The blog entry was particularly timely. Just this past Friday the Federal Circuit resolved the split of authority among district courts applying Federal Rule of Civil Procedure 20, which governs permissive joinder, in patent infringement cases. See In re EMC Corp., slip op. (Fed. Cir. May 4, 2012) (granting a petition for writ of mandamus). The Federal Circuit ultimately ordered the district court to reconsider the issues of severance and joinder of accused infringers using a standard articulated in the opinion.

In the heart of the opinion, the Federal Circuit rejected an approach to permissive joinder that finds its roots in MyMail, Ltd. v. Am. Online, Inc., 223 F.R.D. 455 (E.D. Tex. 2004).
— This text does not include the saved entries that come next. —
DFT results

[r2SCAN + T-matrix and Boltzmann transport] zinc-blende GaAs [F-43m], Br on As's site, charge +2, no free-carrier scattering, 1e20 defects/cm³ (remark: this method missed its lab check on dopants that give free carriers): average defect scattering rate of 0.5 THz phonons from mass contrast alone = 5.6e-05 ns⁻¹, average defect scattering rate of 1 THz phonons from mass contrast alone = 0.0011 ns⁻¹, average defect scattering rate of 1.5 THz phonons from mass contrast alone = 0.0080 ns⁻¹, average defect scattering rate of 2 THz phonons from mass contrast alone = 0.058 ns⁻¹, average defect scattering rate of 3 THz phonons from mass contrast alone = 0.094 ns⁻¹, average defect scattering rate of 4 THz phonons from mass contrast alone = 0.036 ns⁻¹
[B3LYP-D4/C-PCM] the first intermediate in the aqueous cleavage of the Si-Si bond of Si(OSiH3)(SiH3)2-SiH3 (a cluster model of silicon under its native oxide) by F⁻, 3 further explicit waters, etchant at 1 mol/L, associative path; at this point: adduct: Si–Si distance to the leaving group = 2.350 Å, length of the new Si-F bond = 1.952 Å, entering group–reaction centre–leaving group bond angle = 88 degrees
[PBE0-D3(BJ)//ωB97X-D3(BJ)] gaseous SiH3(nPr), name: propylsilane (remark: not checked against measurements): vertical ionisation energy (VIE) = 10.45 eV, adiabatic ionization potential = 9.48 eV
[r2SCAN] HfO2:Mg (Pca2₁, 3.12% cation-site substitution, 1.56% of O sites vacant for charge balance), σ = 0, single SQS configuration, Hf31MgO63 (remark: not checked against measurements): bulk modulus (Voigt–Reuss–Hill average) = 213 GPa, G_VRH = 111 GPa
[r2SCAN+rVV10] Sc- and Ta-codoped o-HfO2 (Pca2₁), Sc at 6.25% and Ta at 6.25% of the cation sublattice, 0 GPa, Hf28Sc2Ta2O64 quasirandom supercell, single configuration, single domain, 1-axis on the long axis, 3-axis on the polarization vector as defined from cubic fluorite (remark: not checked against measurements): stiffness coefficient C11 = 402 GPa, stiffness coefficient C22 = 414 GPa, stiffness coefficient C33 = 404 GPa, stiffness coefficient C23 = 133 GPa, stiffness coefficient C13 = 116 GPa, stiffness coefficient C12 = 154 GPa
[rev-vdW-DF2] Ru(10-11): cyclo[C(CHCH3)CHCH(O)CHCH]* → cyclo[C(CCH3)CHCH(O)CHCH]* + H*: C–H distance in the transition state, breaking bond = 1.64 Å, ν‡ (magnitude of the imaginary frequency, fixed slab) = 783 cm⁻¹, net atomic Bader charges summed over the adsorbate in the transition state = -1.13 e, ZPE correction to Ea,fwd = -0.14 eV
[DD-PBE0 + transition-state theory with r2SCAN prefactors] H_i in a-In-Ga-Zn-O (In:Ga:Zn = 2:3:1), 174-atom model no. 1 (remark: a learned potential made the glass; the activation energy is too high, to judge by measurements): log10 of the defect diffusivity in cm²/s, charge +1, 100 °C = -18.2, log10 of the defect diffusivity in cm²/s, charge +1, 200 °C = -14.5, log10 of the defect diffusivity in cm²/s, charge +1, 300 °C = -12.1, log10 of the defect diffusivity in cm²/s, charge +1, 400 °C = -10.5
[PBEsol] Hf0.5Zr0.5O2 (Pca2₁) doped with Ce at 6.25% of the cation sublattice, (111) film with εxx = εyy = 0% in the film plane, one quasirandom Hf15Zr15Ce2O64 supercell, monodomain, index 1 for the long axis, index 3 for the polarization direction relative to fluorite (remark: not checked against measurements): stiffness coefficient C11 = 365 GPa, stiffness coefficient C22 = 381 GPa, stiffness coefficient C33 = 371 GPa, stiffness coefficient C23 = 131 GPa, stiffness coefficient C13 = 117 GPa, stiffness coefficient C12 = 148 GPa
[r2SCAN] V_O with 2 added H near the a-HfO2/a-InGa3Zn2O8 interface, within non-crystalline InGa3Zn2O8, 1.4 Å from interface no. 1 (remark: one site in one model; a metastable level in HSE06; the glass itself may hold the carrier; the passivant doesn't stay bonded at the defect; includes a wider rearrangement of the stack; the same calculation in HSE06 missed its lab check): Et − Ev (+3/+2), a-InGa3Zn2O8 = 0.01 eV, Et − Ev (+1/0), a-InGa3Zn2O8 = 1.63 eV
[HISS] Si-I, In–vacancy complex (In_{Si}–V_{Si}), spin-polarized, total moment 1 μB at charge state 0 and 2 μB at charge state -1 (remark: it has rearranged away from the named sites; the spin is unsure; such values missed their lab check): vertical emission energy for recombination of a conduction band electron with the defect in charge state 0 = 0.68 eV, optical ionization energy (vertical) for electron detrapping from charge -1 = 0.78 eV, Eem^vert (h⁺ capture, initial q = -1) = 0.64 eV, vertical optical ionization energy, hole to the valence band, initial charge state 0 = 0.73 eV
[ωB97M-V//ωB97X-D3(BJ)] gas-phase dissociation LaCl3(NHMe2)⁺ (in loosely held pieces) → LaCl2(NHMe2)⁺ + Cl (remark: not checked against measurements): dissociation energy at 0 K = 1.83 eV
[LAK ΔSCF on r2SCAN geometries] metal-insulator-metal structure with Pt(111) electrodes and an amorphous SiO2 dielectric, O atom (bonded to 2 Si at 1.61 to 1.62 Å with an angle of 169°; 4.9 Å into the amorphous SiO2 from the electrode's outer plane) in a stack (remark: atoms' shifts narrowly missed their lab check; one small model of the interface; the stack has a lower, rebuilt form; the shift's zero is unsure by a few tenths of an eV): O 1s BE shift (reference: mean peak position in amorphous SiO2, 3–5.5 Å from the metal) = 0.25 eV
[HSE06-D3(BJ)//r2SCAN+rVV10] Co native oxide surface model: wurtzite CoO(0001), 5.7 OH/nm², all bridging, reaction Ru(tmm)(CO)3 → C7H5O3Ru* + H* (by C-H scission, and then H2O leaves to the gas; Ru(tmm)(CO)3 = tricarbonyl(trimethylenemethane)ruthenium) at a full inhibitor layer of acetic acid (bound by AcOH + OH* → C2H3O2* + H2O; 5.7 per nm²), less one molecule per cell,, surface cell area 1.40 nm² (remark: not checked against measurements; from a constrained structure, not a true saddle; the highest top is that of the by-product's leaving; the true top may be higher): apparent barrier (transition state vs. separated reactants) = 1.50 eV, activation barrier from the adsorbed state = 2.18 eV, energy of an earlier top, at which the bonds change (relative to the separated reactants) = 0.62 eV
[harmonic transition-state theory on optB88-vdW//rev-vdW-DF2] reaction O2* → 2 O* on Ru/Si-terminated CsCl-type RuSi(110) precovered with 13.4 O per nm², supercell area of 0.97 nm² (remark: the same calculation in rev-vdW-DF2 missed its lab check on clean surfaces' barriers; the layer has a lower arrangement that the search missed; the surface itself rearranges; the layer rearranges into a higher form than its reference, and a lower one may exist; may include a further rebuilding of the surface; the path may rise further; any barrier to entering the layer is left out; only an estimate, as no saddle converged): log10(reaction probability per collision from the gas) at 300 °C, site blocking by the layer ignored = 0.0
[DD-r2SCAN] monoclinic ZrO2 [P2_1/c, monoclinic], Ir at the Zr position (Ir_{Zr}), most stable geometry for each charge state (remark: the spin is unsure; the supercell may bias an open shell's anisotropy; not checked against measurements): dΔE_f/dε for (001) in-plane biaxial strain (positive in tension), q = +1, εF = 0 at the VBM = 160 meV/%, linear coefficient of E_f(ε) for uniaxial stress in the [100] direction, ε > 0 in tension, charge state +1, εF at the VBM = 41 meV/%
[r2SCAN] B3 AlAs, B diffusing interstitially, path: the lowest for long-range travel, charge +1 (remark: a rival form or path lies close; not checked against measurements): ΔVm (> 0 if the migration barrier rises under compression) = -10.3 Å^3, minimum ∂Em/∂ε_biax over orientations, (001) plane, tensile strain positive = 36 meV/%, dE_m/dε for in-plane biaxial strain, (001) plane (ε > 0 in tension, max. over orientations) = 59 meV/%, lower limit over orientations of the slope of hopping barrier versus tensile strain, uniaxial loading along [110] = 14 meV/%, max. dE_m/dε over orientations (uniaxial stress ∥ [110], tensile ε > 0) = 29 meV/%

As I describe in my article, that approach turned on whether the accused infringers showed, after the completion of fact discovery, that their accused products or processes were “dramatically different.” As the Federal Circuit noted, “[t]hat standard seems to require little more than the existence of some similarity in the allegedly infringing products or processes, similarity which would exist simply because the same patent claims are alleged to be infringed.” Instead, the Federal Circuit focused on whether “the facts underlying the claim of infringement asserted against each defendant share an aggregate of operative facts.” According to the Federal Circuit, “[u]nless there is an actual link between the facts underlying each claim of infringement, independently developed products using differently sourced parts are not part of the same transaction, even if they are otherwise coincidentally identical.”

The opinion, in my view, correctly interprets Rule 20. Indeed, the Federal Circuit’s analysis is strikingly similar to my analysis of Rule 20 and the policies underlying the issues of joinder, severance, and consolidation. As the Federal Circuit highlighted, however, its resolution of the split of authority does not resolve significant interpretative questions raised by 35 U.S.C. § 299, which now governs both joinder and consolidation for trial in most patent infringement cases filed since September 16, 2011. And a primary focus of my article is the proper interpretation of language in 35 U.S.C. § 299 that does not find antecedent basis in the Federal Rules of Civil Procedure, the “same accused product or process.” In short, the opinion necessarily leaves unanswered several important questions I address in my article. And the answers to those questions will impact more and more patent infringement cases going forward.